• Problem statement: Your answer should be every line below that includes the word "contribution".

BEGIN Supplied entries

First-principles data

## ScCo3B2 (space group P6/mmm)
PBEsol results
DOS within ~0.4 eV of EF: 0.586 states/eV per atom

## A15 niobium-germanium, neutral Ge monovacancy, 32-atom host supercell
PBEsol results
DOS within ~0.4 eV of EF: 1.126 states/eV per atom

## hafnium niobium aluminum carbide (HfNbAlC) (space group P-3m1, No. 164), P substituting for C (next to 6 Nb), 1 of 8 replaced
PBEsol results
DOS within ~0.4 eV of EF: 0.382 states/eV per atom

## niobium chromium phosphide (NbCrP) (space group Pnma, No. 62)
PBE+rVV10L results
DOS within ~0.4 eV of EF: 0.779 states/eV per atom
spin polarization near EF: 17.94 %
largest local magnetic moment (spin contribution): 1.405 μB

## SnGeCSi9 (space group Cm), Co substituting for Si (site 6 of 9), 5.56% Co
PBE results
DOS within ~0.4 eV of EF: 0.226 states/eV per atom

## tantalum trialuminide (space group Cmmm, No. 65), Nb substituting for Ta, 1 of 9 replaced
r2SCAN results
DOS within ~0.4 eV of EF: 0.445 states/eV per atom

## TiMoS3Se (space group P3m1, No. 156), neutral antisite Se on the S sublattice (site 2 of 3), 24-atom host supercell
GFN1-xTB (tight binding) results
remark: doubtful: it relaxed to a cell whose proportions differ from the given one's by over 8%
DOS within ~0.4 eV of EF: 0.605 states/eV per atom

## C15 ZrV2 (space group Fd-3m)
r2SCAN results
DOS within ~0.4 eV of EF: 1.804 states/eV per atom

## 1T-tantalum disulfide (space group P-3m1, No. 164)
r2SCAN+D3(BJ) results
DOS within ~0.4 eV of EF: 0.446 states/eV per atom

## MnNiP (space group P-62m)
LDA results
DOS within ~0.4 eV of EF: 0.663 states/eV per atom
spin polarization near EF: -40.01 %
largest local magnetic moment (spin contribution): 2.671 μB

## WMoN2 (space group P63/mmc)
PBE results
remark: doubtful: the average over energy may be far from the value at the Fermi level itself, and can even change the other way
DOS within ~0.4 eV of EF: 0.387 states/eV per atom

## TiMo2SiC4 (space group P3m1), neutral C vacancy (site 6 of 8), 48-atom cell
r2SCAN results
DOS within ~0.4 eV of EF: 0.451 states/eV per atom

Computed values

According to MACE-MPA-0 (machine-learned potential), PdSn₄ intermetallic (space group Ccce) has a formation energy of -0.24 eV/atom. When it is measured, the formation enthalpy is -135 kJ/mol. According to SevenNet-0 (machine-learned potential), InGa₃N₄ (indium gallium nitride) (space group Amm2) has a formation energy of -0.31 eV/atom.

END Supplied entries

• Answer area:
largest local magnetic moment (spin contribution): 1.405 μB
largest local magnetic moment (spin contribution): 2.671 μB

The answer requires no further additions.